It’s a rare (and kind of impressive) feat for a manager to survive his club getting relegated and then to stick around long enough to pull off a promotion. But that’s where notoriously player-friendly (read: hands off) manager Harry Redknapp finds himself in West London, having endured a round trip from hell on soccer’s Circle Line. Hats off to him.

Hired late in 2012 to clean up after Mark Hughes, who’d accomplished very little with a boatload of expensive transfers, Redknapp did little to right the ship, and then had to loan out the highly-paid likes of goalkeeper Julio Cesar and forward Loic Remy after they failed to keep QPR up. (In his memoir that offseason, Redknapp called the club that he inherited “poorly balanced, undisciplined and short of confidence,” and he promised “Jose Mourinho would not have kept QPR up.”)

MORE: Queens Park Rangers' season schedule

Halfway through last year’s Championship campaign Redknapp appeared to have his boys on track for an easy EPL return, but a brutal back stretch—seven wins in 19 games after January—led to a promotion playoff that, in the end, was decided in penalties, against Wigan, and then a fortuitous 90th minute goal against Derby County by 33-year-old Bobby Zamora, who could barely muster the energy to lift his arms in celebration despite having only come on late as a sub.

In other words, Redknapp and crew didn’t exactly kick down the door in returning to the EPL; they snuck in through the left-open garage, and they shouldn’t be expected to make any kind of noise now that they’re back.
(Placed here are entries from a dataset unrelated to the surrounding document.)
## PtBa₂Se (space group R-3m, #166)
DFT (r2SCAN) results
lattice parameter along the a axis: 4.606 Å
c: 22.68 Å
density ρ: 6.561 g/cm^3
mean nearest-neighbour distance: 3.247 Å

## SrCO₃ (space group R3m, #160), -0.75% uniaxial strain parallel to [0001]
hybrid DFT (HSE06) results
lattice parameter along the a axis: 5.144 Å
c: 8.553 Å
density ρ: 3.752 g/cm^3
mean nearest-neighbour distance: 1.538 Å
shortest center-to-vertex distance in the Sr coordination polyhedron: 2.553 Å
maximum distance from Sr to its first-shell neighbors: 2.744 Å
measured: unstrained SrCO3 (strontianite, Pnma): density 3.72 g/cm³ (specific gravity)

## Al₂Ru₃TaTi₄ (space group P4mm, #99)
DFT (r2SCAN) results
lattice parameter along the a axis: 3.048 Å
c: 16.45 Å
density ρ: 7.930 g/cm^3
mean nearest-neighbour distance: 2.667 Å

## HfTi2Al4 (space group I4/mmm)
DFT (r2SCAN) results
lattice parameter along the a axis: 6.660 Å
c: 5.345 Å
density ρ: 5.353 g/cm^3
mean nearest-neighbour distance: 2.661 Å

## MgGaP (space group P4/nmm)
DFT (r2SCAN) results
lattice parameter along the a axis: 3.680 Å
c: 8.568 Å
density ρ: 3.578 g/cm^3
mean nearest-neighbour distance: 2.411 Å

## CdBaOSe (space group P6₃mc, #186), ε_biax = +1.5% in the (0001) plane
DFT (r2SCAN) results
lattice parameter along the a axis: 4.373 Å
c: 12.46 Å
density ρ: 5.545 g/cm^3
mean nearest-neighbour distance: 2.389 Å
shortest center-to-vertex distance in the Cd coordination polyhedron: 2.125 Å
maximum distance from Cd to its first-shell neighbors: 2.125 Å

## TlWOBr₄ (space group C2/m, #12), ε_biax = +1.6% in the (100) plane
r²SCAN+rVV10 results
lattice parameter along the a axis: 12.87 Å
unit cell dimension b: 3.842 Å
c: 7.899 Å
density ρ: 6.510 g/cm^3
mean nearest-neighbour distance: 2.462 Å
shortest center-to-vertex distance in the Tl coordination polyhedron: 3.327 Å

## CsHHfF6 (space group P1)
DFT (PBEsol) results
remark: doubtful
lattice parameter along the a axis: 5.133 Å
unit cell dimension b: 5.516 Å

## ScYAsTe (space group R3m, #160)
DFT (r2SCAN) results
lattice parameter along the a axis: 4.041 Å
c: 21.19 Å
density ρ: 5.593 g/cm^3
mean nearest-neighbour distance: 2.822 Å

## Cr₂Sr₂OS₂F₂ (space group I4/mmm, #139), external pressure of 12 GPa
DFT (r2SCAN) results
lattice parameter along the a axis: 3.969 Å
c: 16.59 Å
density ρ: 5.051 g/cm^3
mean nearest-neighbour distance: 2.295 Å
average S-site bond length (4 nearest neighbors): 2.563 Å

## KC₂N₂Br (space group C2/m, #12)
DFT (PBEsol) results
lattice parameter along the a axis: 7.321 Å
unit cell dimension b: 4.417 Å
c: 9.069 Å
density ρ: 1.940 g/cm^3
mean nearest-neighbour distance: 1.601 Å
lattice angle β of the conventional cell: 93.42 degrees

## Ga₂Cu₂STe₃ (space group C2, #5), ε_biax = -1% in the (001) plane
hybrid DFT (HSE06) results
lattice parameter along the a axis: 12.82 Å
unit cell dimension b: 5.851 Å
c: 5.922 Å
density ρ: 5.669 g/cm^3
mean nearest-neighbour distance: 2.423 Å
shortest center-to-vertex distance in the Ga coordination polyhedron: 2.337 Å

## ZrS₂ (space group P6₃mc, #186), ε_biax = -4.5% in the (0001) plane
HSE06+D3 results
lattice parameter along the a axis: 3.498 Å
c: 12.34 Å
density ρ: 3.945 g/cm^3
mean nearest-neighbour distance: 2.522 Å
shortest center-to-vertex distance in the S coordination polyhedron: 2.521 Å
maximum distance from S to its first-shell neighbors: 2.522 Å
measured: unstrained ZrS2 (C6 (CdI2 type), P-3m1): density 3.87 g/cm³ (298 K)

## IrRuTiCd (space group Imm2, #44)
DFT (r2SCAN) results
lattice parameter along the a axis: 4.430 Å
unit cell dimension b: 4.431 Å
c: 6.272 Å
density ρ: 12.23 g/cm^3
mean nearest-neighbour distance: 2.714 Å
average bond length from Cd to its 8 closest atoms: 2.714 Å

## ZrMo2SiC4 (space group P3m1)
DFT (r2SCAN) results
lattice parameter along the a axis: 3.429 Å
c: 10.13 Å
density ρ: 5.784 g/cm^3
mean nearest-neighbour distance: 1.984 Å

## LaCsTe₂ (space group R3m, #160)
hybrid DFT (HSE06) results
lattice parameter along the a axis: 4.736 Å
c: 27.05 Å
density ρ: 4.997 g/cm^3
mean nearest-neighbour distance: 3.400 Å
shortest center-to-vertex distance in the Cs coordination polyhedron: 3.831 Å
maximum distance from Cs to its first-shell neighbors: 3.912 Å

## AlZnIrTi (space group F-43m, #216), -3% uniaxial strain parallel to [111]
DFT (r2SCAN) results
lattice parameter along the a axis: 6.088 Å
density ρ: 9.796 g/cm^3
mean nearest-neighbour distance: 2.557 Å
shortest center-to-vertex distance in the Al coordination polyhedron: 2.552 Å
maximum distance from Al to its first-shell neighbors: 2.664 Å
avg. transverse strain ε_T: 0.700 %

## Li2LaAlO4 (space group I-42m)
DFT (r2SCAN) results
lattice parameter along the a axis: 5.196 Å
c: 6.659 Å
density ρ: 4.503 g/cm^3
mean nearest-neighbour distance: 1.909 Å
shortest center-to-vertex distance in the La coordination polyhedron: 2.430 Å
maximum distance from La to its first-shell neighbors: 2.746 Å

## ilmenite-type LiAsO₃ (space group R-3, #148)
DFT (r2SCAN) results
lattice parameter along the a axis: 4.816 Å
c: 14.12 Å
density ρ: 4.561 g/cm^3
mean nearest-neighbour distance: 1.858 Å
measured: a = 4.808, c = 14.21 Å (diffraction); LiAsO3 (C2/c): density 3.66 g/cm³ (single crystal, pycnometry)

## MgHgSi2P4 (space group I-4)
hybrid DFT (HSE06) results
lattice parameter along the a axis: 5.667 Å
c: 10.43 Å
density ρ: 4.016 g/cm^3
mean nearest-neighbour distance: 2.326 Å
average bond length from Si to its 4 closest atoms: 2.253 Å

## MoZr2TiN4 (space group Cmmm)
DFT (r2SCAN) results
remark: doubtful: the k-mesh, or the interpolation on it, may be too coarse
lattice parameter along the a axis: 6.306 Å
unit cell dimension b: 8.879 Å
c: 3.133 Å

## Sc2AuIn (space group P4/mmm)
DFT (r2SCAN) results
lattice parameter along the a axis: 3.370 Å
c: 7.367 Å
density ρ: 7.975 g/cm^3
mean nearest-neighbour distance: 2.969 Å

## SnGe₂C (space group R3m, #160)
DFT (r2SCAN) results
lattice parameter along the a axis: 3.781 Å
c: 18.76 Å
density ρ: 5.919 g/cm^3
mean nearest-neighbour distance: 2.164 Å
shortest center-to-vertex distance in the Sn coordination polyhedron: 2.288 Å
maximum distance from Sn to its first-shell neighbors: 2.288 Å

## ZnMoNbTi (space group P4mm, #99), -2% uniaxial strain parallel to [001]
DFT (r2SCAN) results
lattice parameter along the a axis: 3.278 Å
c: 5.905 Å
density ρ: 7.908 g/cm^3
mean nearest-neighbour distance: 2.728 Å
shortest center-to-vertex distance in the Mo coordination polyhedron: 2.727 Å
maximum distance from Mo to its first-shell neighbors: 3.278 Å

## NbCrN (space group P4/nmm)
DFT (r2SCAN) results
lattice parameter along the a axis: 3.009 Å
c: 7.356 Å
density ρ: 7.923 g/cm^3
mean nearest-neighbour distance: 2.074 Å
measured: a = 3.037, c = 7.391 Å (Z-phase)

## PtRbO₆Cl (space group P312, #149), +1% uniaxial strain parallel to [0001]
DFT (r2SCAN) results
lattice parameter along the a axis: 4.893 Å
c: 6.411 Å
density ρ: 5.147 g/cm^3
mean nearest-neighbour distance: 1.870 Å
shortest center-to-vertex distance in the Pt coordination polyhedron: 1.985 Å
maximum distance from Pt to its first-shell neighbors: 1.985 Å

## 2H-WTe2 (space group P63/mmc), -0.8% uniaxial strain along [0001]
r²SCAN+rVV10 results
lattice parameter along the a axis: 3.541 Å
c: 14.10 Å
density ρ: 9.523 g/cm^3
mean nearest-neighbour distance: 2.722 Å
shortest center-to-vertex distance in the Te coordination polyhedron: 2.722 Å
maximum distance from Te to its first-shell neighbors: 2.722 Å
measured: unstrained WTe2 (Pmn21): density 9.4 g/cm³

## Cs2ZrBr5I (space group I4mm)
DFT (r2SCAN) results
lattice parameter along the a axis: 7.905 Å
c: 11.15 Å
density ρ: 4.213 g/cm^3
mean nearest-neighbour distance: 2.953 Å
shortest center-to-vertex distance in the I coordination polyhedron: 2.895 Å
maximum distance from I to its first-shell neighbors: 2.895 Å

## ordered In₀.₂₅Al₀.₇₅P (space group P-4m2, #115), external pressure of 0.5 GPa
DFT (r2SCAN) results
lattice parameter along the a axis: 3.933 Å
c: 11.14 Å
density ρ: 3.079 g/cm^3
mean nearest-neighbour distance: 2.391 Å
shortest center-to-vertex distance in the In coordination polyhedron: 2.519 Å
maximum distance from In to its first-shell neighbors: 2.519 Å

## Al₃InP₂As₂ (space group P3m1, #156)
DFT (r2SCAN) results
lattice parameter along the a axis: 4.010 Å
c: 13.19 Å
density ρ: 3.684 g/cm^3
mean nearest-neighbour distance: 2.422 Å

## Mg₂NaRbAs₂ (space group P4mm, #99)
DFT (r2SCAN) results
lattice parameter along the a axis: 4.472 Å
c: 8.081 Å
density ρ: 3.154 g/cm^3
mean nearest-neighbour distance: 2.917 Å

## CdAl4P4Se (space group R3m)
hybrid DFT (HSE06) results
lattice parameter along the a axis: 3.923 Å
c: 49.12 Å
density ρ: 3.220 g/cm^3
mean nearest-neighbour distance: 2.396 Å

Reinforcing a team that was outscored last year by 10 other Championship sides with the likes of creaky center back Rio Ferdinand, and then asking him to work in tandem with another retirement home escapee, central mid Joey (yes, he’s baaaack) Barton, seems conservative with a strong chance for calamity. Cesar returns, but he could be in a fragile state after his time in Brazil.

And the goals? Last year’s leading scorer, Charlie Austin (17), will be counted on for those—at least until it becomes obvious that he’s not up to the challenge, at which point you can expect some spending, and then, if Redknapp’s lucky, another long ride on the Circle Line.

KEY ARRIVALS: D Steven Caulker (from Cardiff City), D Rio Ferdinand (from Manchester United), MF Mauricio Isla (from Juventus), MF Jordon Mutch (from Cardiff City)

KEY DEPARTURES: MF Yossi Benayoun (to Maccabi Haifa), MF Stephane Mbia (released)

PLAYER TO WATCH: At best, Loic Remy is a poor man’s Thierry Henry. At worst, he is a terribly lazy poor man’s Thierry Henry. Back from a season loan at Newcastle, where he scored 14 goals in an abbreviated 2013-14 season, the 27-year-old French national’s name has been oft-uttered during soccer’s silly season. First he was rumored headed to Arsenal; then he made it all the way to Boston for a Liverpool physical, only to be returned, in warranty, thanks for a reported heart condition; and finally, last week, Redknapp said he expected Remy to stick around. Which would be a boon for a club that went scoreless in three of its seven preseason games, all but one of them against teams from the second division or lower.

KEY STAT: Barton’s 13 yellow cards and one red (for elbowing an opponent and then immediately talking smack to the referee during a crucial midseason tilt with Leicester City) tied for the lead in Championship discipline last year, according to WhoScored.com.

STADIUM: Loftus Park Stadium (Built in 1904; Capacity 18,439)

The smallest stadium in the EPL was also the first professional soccer stadium in England to feature artificial turf, which it had from 1981 until 1988. With no gaps between the four stands—three of which are two-tiered—Loftus Park Stadium, which hosted Fulham while Craven College underwent renovations, has a tight-knit feel.